The Island of Escapades in Second Life has been around for ten years. People’s virtual personas call it home. They have countless memories of the island from it’s early days. These are real memories of a virtual place they have helped build and contributed to. At the end of 2020 the island lost one of its longest contributors and i’m at a loss of what to do about it.

Jesper was a quiet person, perhaps due to english not being his native language, but he understood SecondLife and understood what the Second Life Goonies was about. He would join us on countless adventures, take part in all the events. Then he was gone.

As seems to be often the case in Virtual Worlds, I received a message through a friend who had been contacted by a relative of Jespers physical world life. The Message was that Jesper had passed away in his sleep and they thought we should know. 

My memory of him is completely of his digital persona, his virtual self, and all those memories are locked in the plot he rented.  His home on Escapades Island was shared with his friend Rick and together they built a pirate fort standing above a beach cove. He collected funny little things i had created years ago and never really changed his plot much.

When you spend so much time in a virtual world, moments like this will start to happen. My friend Sven was the first, then Koffeekid. But the news of Jesper hit me hard. 

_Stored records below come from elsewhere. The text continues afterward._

Relaxed structures from a DFT study of Cu on Hf's site in HfO2 (P21/c)

They can include metastable forms and reference structures, such as a clean host or a free molecule. Learned potentials proposed many of the starting structures, and made any amorphous part.

A periodic cell (CuHf47O96, charge -1, net moment 2 μB), relaxed in r2SCAN:
144
Lattice="-4.2421 10.3633 -5.2226 4.2421 10.3633 5.2226 11.0983 -5.1817 -5.2226" pbc="T T T"
Hf 7.709 7.496 -8.891
O 6.031 6.572 -8.098
O 6.666 3.986 -7.733
O 6.666 9.129 -7.719
O 8.482 1.739 -7.019
O 8.409 6.848 -6.987
O 3.361 6.916 -7.019
Hf 5.147 2.869 -6.756
Hf 5.138 7.939 -6.758
Hf -0.023 7.986 -6.748
Hf 7.31 0.229 -6.309
Hf 2.203 5.406 -6.307
Hf 2.214 10.57 -6.307
Hf 7.305 10.582 -6.312
Cu 7.431 5.317 -6.087
O 9.034 -0.859 -6.04
O 3.918 4.317 -6.027
O 9.077 4.327 -6.008
O -1.186 9.497 -6.039
O 3.926 9.488 -6.028
O 9.027 9.501 -6.027
O 10.87 -3.866 -5.381
O 10.858 1.336 -5.335
O 5.741 1.352 -5.335
O 0.625 6.516 -5.332
O 5.774 6.492 -5.345
O 10.862 6.509 -5.325
O 0.63 11.698 -5.335
O 5.741 11.698 -5.333
O 10.842 11.705 -5.333
O 6.278 3.849 -5.114
O 1.12 9.024 -5.107
O 6.236 9.027 -5.114
O 8.058 0.879 -4.419
O 8.074 6.041 -4.377
O 2.95 6.055 -4.413
O -2.172 11.221 -4.426
O 2.935 11.226 -4.403
O 8.05 11.229 -4.406
Hf 4.698 4.981 -4.164
Hf 9.772 -0.226 -4.128
Hf 9.797 4.95 -4.128
Hf -0.456 10.147 -4.135
Hf 4.659 10.142 -4.143
Hf 9.775 10.153 -4.131
Hf 9.789 15.361 -4.112
Hf 6.887 2.378 -3.703
Hf 11.993 2.367 -3.696
Hf 1.764 7.552 -3.695
Hf 6.869 7.554 -3.73
Hf 11.99 7.558 -3.699
Hf 1.753 12.738 -3.691
Hf 6.892 12.743 -3.688
Hf 11.976 12.777 -3.688
O 8.555 -1.679 -3.414
O 3.498 3.467 -3.427
O 8.61 3.452 -3.41
O -1.613 8.627 -3.429
O 3.484 8.637 -3.415
O 8.602 8.633 -3.433
O -1.657 13.793 -3.389
O 3.478 13.824 -3.421
O 8.598 13.839 -3.423
O 5.311 1.259 -2.727
O 10.415 1.264 -2.724
O 0.191 6.435 -2.722
O 5.303 6.449 -2.73
O 10.422 6.441 -2.721
O 0.185 11.612 -2.719
O 5.307 11.627 -2.727
O 10.42 11.634 -2.723
O 5.296 16.803 -2.723
O 5.781 -1.252 -2.496
O 0.686 3.928 -2.497
O 5.804 3.934 -2.501
O 10.921 3.924 -2.494
O 0.691 9.106 -2.496
O 5.801 9.112 -2.506
O 10.908 9.115 -2.496
O 0.66 14.27 -2.487
O 5.793 14.296 -2.496
O 2.515 1.725 -1.815
O 7.619 1.726 -1.793
O 12.727 1.73 -1.795
O 2.503 6.901 -1.79
O 7.616 6.903 -1.816
O 12.729 6.915 -1.798
O 2.503 12.089 -1.798
O 7.632 12.104 -1.801
O 2.493 17.266 -1.801
Hf -0.883 2.81 -1.522
Hf 4.231 2.81 -1.531
Hf 9.34 2.809 -1.517
Hf -0.899 7.996 -1.524
Hf 4.23 7.99 -1.523
Hf 9.335 7.991 -1.528
Hf -0.964 13.122 -1.509
Hf 4.223 13.177 -1.525
Hf 1.335 0.219 -1.103
Hf 1.323 5.391 -1.079
Hf 6.439 5.404 -1.09
Hf 11.558 5.404 -1.08
Hf 1.327 10.58 -1.089
Hf 6.454 10.599 -1.103
Hf 1.306 15.754 -1.084
O 3.041 4.299 -0.793
O 8.159 4.318 -0.809
O 13.276 4.324 -0.815
O 3.053 9.502 -0.815
O 8.164 9.501 -0.818
O 3.04 14.683 -0.812
O 4.862 6.51 -0.111
O 9.965 6.523 -0.116
O 4.874 11.702 -0.123
O 0.234 3.829 0.119
O 5.358 3.846 0.118
O 10.47 3.849 0.115
O 0.264 9.024 0.117
O 5.364 9.026 0.106
O 10.47 9.038 0.112
O 0.234 14.205 0.12
O 5.353 14.217 0.113
O 0.254 19.396 0.099
O 2.06 6.027 0.827
O 12.264 6.044 0.808
O 7.179 6.05 0.807
O 2.071 11.228 0.814
O 7.18 11.23 0.805
O 2.05 16.414 0.816
Hf 3.774 4.934 1.11
Hf 8.904 4.968 1.088
Hf 3.796 10.148 1.081
Hf 8.902 10.152 1.086
Hf 3.774 15.338 1.087
Hf 5.997 7.55 1.522
Hf 11.119 7.564 1.528
Hf 6.017 12.749 1.515
O 2.62 8.632 1.793
O 7.721 8.638 1.795
O 2.616 13.819 1.797
O 4.426 6.427 2.499
O 4.444 11.624 2.478
O 4.925 9.106 2.716
Hf 3.349 8.001 3.705

A periodic cell (CuHf47O96, charge -2, net moment 1 μB), relaxed in r2SCAN:
144
Lattice="-4.2421 10.3633 -5.2226 4.2421 10.3633 5.2226 11.0983 -5.1817 -5.2226" pbc="T T T"
Hf 7.739 7.553 -8.913
O 6.174 6.412 -7.942
O 6.673 3.913 -7.72
O 6.671 9.046 -7.702
O 8.471 1.747 -7.003
O 3.363 6.904 -7.017
O 8.478 6.925 -7.016
Hf -0.008 7.997 -6.754
Hf 5.105 2.802 -6.733
Hf 5.096 7.98 -6.738
Hf 7.311 0.218 -6.3
Hf 2.193 5.394 -6.313
Hf 7.325 5.391 -6.304
Hf 2.211 10.603 -6.316
Hf 7.284 10.611 -6.34
O 9.038 -0.86 -6.058
O 9.077 4.375 -6.108
O 3.913 4.31 -6.037
O -1.184 9.516 -6.048
O 3.926 9.502 -6.043
O 9.035 9.511 -6.044
O 10.836 1.334 -5.356
O 10.847 -3.845 -5.331
O 5.746 1.334 -5.332
O 0.621 6.512 -5.339
O 5.728 6.509 -5.336
O 10.867 6.533 -5.336
O 5.753 11.636 -5.292
O 0.618 11.7 -5.323
O 10.862 11.706 -5.334
O 6.225 3.85 -5.115
O 1.117 9.02 -5.121
O 6.232 9.012 -5.107
O 8.037 0.811 -4.381
O 2.93 6.031 -4.41
O 8.049 6.058 -4.411
O -2.184 11.211 -4.397
O 2.924 11.208 -4.385
O 8.064 11.244 -4.416
Hf 9.789 -0.222 -4.12
Hf 9.793 4.928 -4.113
Hf 4.668 4.956 -4.137
Hf -0.449 10.143 -4.14
Hf 4.671 10.147 -4.135
Hf 9.765 10.151 -4.142
Hf 9.756 15.323 -4.138
Hf 11.928 2.394 -3.661
Hf 11.972 7.542 -3.692
Hf 1.764 7.552 -3.708
Hf 6.88 7.551 -3.704
Hf 1.754 12.737 -3.697
Hf 6.871 12.732 -3.706
Hf 11.984 12.739 -3.698
Hf 6.989 2.408 -3.647
O 8.621 3.459 -3.596
O -1.615 8.609 -3.455
O 8.612 -1.758 -3.431
O 3.479 3.451 -3.424
O 3.492 8.614 -3.438
O 8.593 8.651 -3.423
O -1.625 13.809 -3.434
O 3.481 13.81 -3.431
O 8.602 13.809 -3.421
O 10.531 1.14 -2.777
O 5.291 1.253 -2.705
O 0.191 6.435 -2.732
O 5.296 6.445 -2.733
O 10.371 6.472 -2.717
O 0.184 11.616 -2.722
O 5.295 11.626 -2.709
O 10.414 11.618 -2.724
O 5.299 16.805 -2.725
O 11.088 4.031 -2.634
O 5.809 -1.251 -2.506
O 0.67 3.923 -2.493
O 5.789 3.942 -2.503
O 0.693 9.11 -2.527
O 5.79 9.122 -2.496
O 10.911 9.115 -2.498
O 0.681 14.29 -2.495
O 5.787 14.289 -2.49
O 2.492 1.74 -1.784
O 12.751 1.736 -1.785
O 2.495 6.916 -1.802
O 12.706 6.893 -1.797
O 7.583 6.959 -1.78
O 2.491 12.104 -1.791
O 7.611 12.094 -1.791
O 2.498 17.289 -1.781
O 7.568 1.788 -1.732
Hf -0.914 2.797 -1.523
Hf 4.238 2.806 -1.529
Hf -0.886 7.997 -1.531
Hf 4.224 7.988 -1.529
Hf 9.336 7.992 -1.519
Hf -0.897 13.18 -1.518
Hf 4.222 13.17 -1.523
Hf 1.324 0.22 -1.082
Hf 11.5 5.334 -1.125
Hf 1.322 5.408 -1.075
Hf 6.452 5.399 -1.085
Hf 1.315 10.577 -1.091
Hf 6.442 10.584 -1.079
Hf 1.325 15.764 -1.087
Cu 9.048 2.733 -0.943
O 3.052 4.324 -0.824
O 13.286 4.326 -0.82
O 8.159 4.407 -0.824
O 3.061 9.516 -0.832
O 8.17 9.523 -0.811
O 3.054 14.693 -0.819
O 4.857 6.528 -0.109
O 9.972 6.521 -0.11
O 4.868 11.705 -0.105
O 0.257 9.014 0.048
O 0.25 3.841 0.116
O 5.355 3.847 0.112
O 10.468 3.839 0.131
O 5.364 9.033 0.113
O 10.476 9.023 0.11
O 0.248 14.216 0.116
O 5.355 14.208 0.12
O 0.252 19.394 0.115
O 2.065 6.049 0.804
O 12.277 6.021 0.822
O 7.159 6.052 0.838
O 2.061 11.216 0.813
O 7.175 11.227 0.828
O 2.056 16.391 0.829
Hf 3.772 4.978 1.079
Hf 8.891 4.97 1.069
Hf 3.777 10.136 1.088
Hf 8.924 10.167 1.095
Hf 3.784 15.322 1.094
Hf 11.125 7.542 1.513
Hf 6.002 7.567 1.528
Hf 5.998 12.737 1.534
O 2.659 8.599 1.776
O 7.736 8.64 1.794
O 2.613 13.797 1.786
O 4.444 6.433 2.503
O 4.426 11.613 2.503
O 4.943 9.116 2.729
Hf 3.35 7.994 3.691

A periodic cell (CuHf47O96, charge -3), relaxed in r2SCAN:
144
Lattice="-4.2421 10.3633 -5.2226 4.2421 10.3633 5.2226 11.0983 -5.1817 -5.2226" pbc="T T T"
Hf 7.745 7.555 -8.928
O 6.188 6.431 -7.946
O 6.663 3.927 -7.719
O 6.689 9.116 -7.72
O 8.467 1.736 -7.01
O 3.402 6.926 -7.008
O 8.479 6.922 -7.004
Hf 5.099 7.999 -6.756
Hf 5.089 2.819 -6.738
Hf 7.298 0.21 -6.311
Hf 2.17 5.446 -6.324
Hf 7.308 5.398 -6.31
Hf 2.146 10.507 -6.334
Hf 7.313 10.582 -6.306
O 9.044 -0.853 -6.055
Cu -0.443 7.807 -6.107
O 3.958 9.524 -6.051
O 9.047 9.516 -6.054
O 3.925 4.334 -6.045
O 9.031 4.328 -6.029
O -1.161 9.608 -6.045
O 10.845 -3.841 -5.334
O 10.842 1.34 -5.323
O 5.754 1.351 -5.334
O 5.757 6.528 -5.338
O 10.844 6.5 -5.343
O 0.628 11.731 -5.332
O 5.753 11.707 -5.333
O 10.834 11.694 -5.322
O 0.684 6.455 -5.238
O 6.236 3.853 -5.109
O 6.249 9.033 -5.108
O 1.298 9.175 -4.964
O 8.047 0.848 -4.411
O 8.041 6.028 -4.391
O 2.991 6.093 -4.42
O -2.188 11.237 -4.383
O 8.044 11.205 -4.391
O 2.994 11.283 -4.422
Hf -0.441 10.109 -4.187
Hf 9.762 15.34 -4.15
Hf 9.765 -0.232 -4.137
Hf 4.653 4.974 -4.144
Hf 9.767 4.959 -4.123
Hf 9.777 10.14 -4.138
Hf 4.651 10.151 -4.142
Hf 6.858 2.354 -3.689
Hf 11.978 2.375 -3.686
Hf 11.997 7.549 -3.706
Hf 1.755 7.578 -3.716
Hf 6.873 7.561 -3.698
Hf 1.771 12.724 -3.715
Hf 6.871 12.739 -3.687
Hf 11.984 12.733 -3.697
O 8.619 8.604 -3.458
O 8.648 -1.768 -3.45
O 8.599 3.432 -3.44
O 3.479 3.476 -3.429
O -1.655 8.643 -3.404
O 3.518 8.638 -3.41
O -1.626 13.818 -3.431
O 3.488 13.82 -3.41
O 8.607 13.808 -3.435
O 5.428 16.677 -2.777
O 10.408 1.246 -2.721
O 5.251 1.293 -2.718
O 0.168 6.45 -2.693
O 5.311 6.437 -2.722
O 10.422 6.437 -2.731
O 0.195 11.61 -2.73
O 5.312 11.596 -2.716
O 10.407 11.614 -2.72
O 5.984 -1.143 -2.639
O 0.677 3.946 -2.502
O 5.801 3.931 -2.501
O 10.892 3.925 -2.487
O 0.661 9.085 -2.461
O 5.823 9.097 -2.495
O 10.922 9.11 -2.523
O 5.803 14.227 -2.473
O 0.686 14.28 -2.51
O 7.6 1.717 -1.809
O 2.471 1.787 -1.783
O 12.703 1.751 -1.778
O 2.502 6.914 -1.799
O 7.609 6.929 -1.786
O 12.727 6.911 -1.8
O 2.498 12.077 -1.801
O 7.61 12.114 -1.789
O 2.362 17.225 -1.837
Hf -0.882 2.803 -1.532
Hf 4.228 2.815 -1.52
Hf 9.311 2.792 -1.523
Hf -0.899 7.988 -1.514
Hf 4.236 7.991 -1.515
Hf 9.342 7.999 -1.529
Hf -0.883 13.162 -1.537
Hf 4.223 13.172 -1.512
Hf 1.374 0.205 -1.077
Hf 1.323 5.414 -1.09
Hf 6.444 5.4 -1.083
Hf 11.551 5.407 -1.071
Hf 1.317 10.573 -1.097
Hf 6.455 10.575 -1.081
Hf 1.307 15.758 -1.102
O 8.217 9.571 -0.9
O 3.051 4.346 -0.822
O 8.171 4.317 -0.839
O 13.278 4.321 -0.822
O 3.032 9.487 -0.811
O 3.046 14.675 -0.803
O 4.878 6.518 -0.112
O 9.971 6.519 -0.134
O 4.855 11.695 -0.114
O 10.483 9.012 0.05
O 0.251 3.848 0.106
O 10.478 3.846 0.123
O 5.364 3.857 0.108
O 0.235 9.025 0.131
O 5.342 9.045 0.095
O 0.225 14.176 0.108
O 5.363 14.195 0.115
O 0.248 19.385 0.108
O 2.044 6.045 0.818
O 7.183 5.999 0.804
O 12.296 6.048 0.806
O 2.059 11.217 0.807
O 7.177 11.241 0.812
O 2.038 16.384 0.837
Hf 3.793 4.982 1.088
Hf 8.92 4.962 1.105
Hf 3.799 10.138 1.085
Hf 8.918 10.103 1.117
Hf 3.803 15.347 1.085
Hf 6.007 12.735 1.517
Hf 6.108 7.567 1.56
Hf 11.054 7.578 1.57
O 7.734 8.635 1.578
O 2.596 8.645 1.801
O 2.621 13.798 1.79
O 4.313 6.42 2.499
O 4.429 11.626 2.485
O 4.919 9.114 2.715
Hf 3.37 7.98 3.687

This is the first time i’ve had to deal with something like this. I have to decide what to do with all of Jespers stuff. If you are not familiar, in Second Life you can create, collect and then place things where ever you are allowed and it will remain there for ever unless returned. Escapades needs to keep moving forward so i have to make a decision about the Jespers land. If i return all the objects to Jespers account thats returning all the tangible things we have of him, and we’ll never be able to get that back. It breaks my heart to think anything left by Jesper will disappear for ever, it’s not like he just left to another platform, it deserves to remain there, his mark on our shared virtual world. 

I could put together some form of memorial piece, but it’s not the same as having something he put on the island himself. Until i figure out what to do his plot will remain as it was the day he stopped logging in to Second Life. 

1 thought on “Losing a friend in Virtual Reality.

  1. This is a question that has bothered me for years now. Antiquity is 14 years old, and I have owned it for the last 10 years or so. We have had a few residents pass over the years and each time it tears at your heart.
    I was not able to keep the rentals in memorial. I could not afford it. We have developed a way to memorialize them. To keep them part of our community through our memorial gardens.
    It is not the same as keeping their parcels, but it does allow us to recognize, and keep them as part of us. A week of mourning and a celebration of life, with a stone set around the cathedral.
    It is hard. My deepest condolences to you and your community in your loss.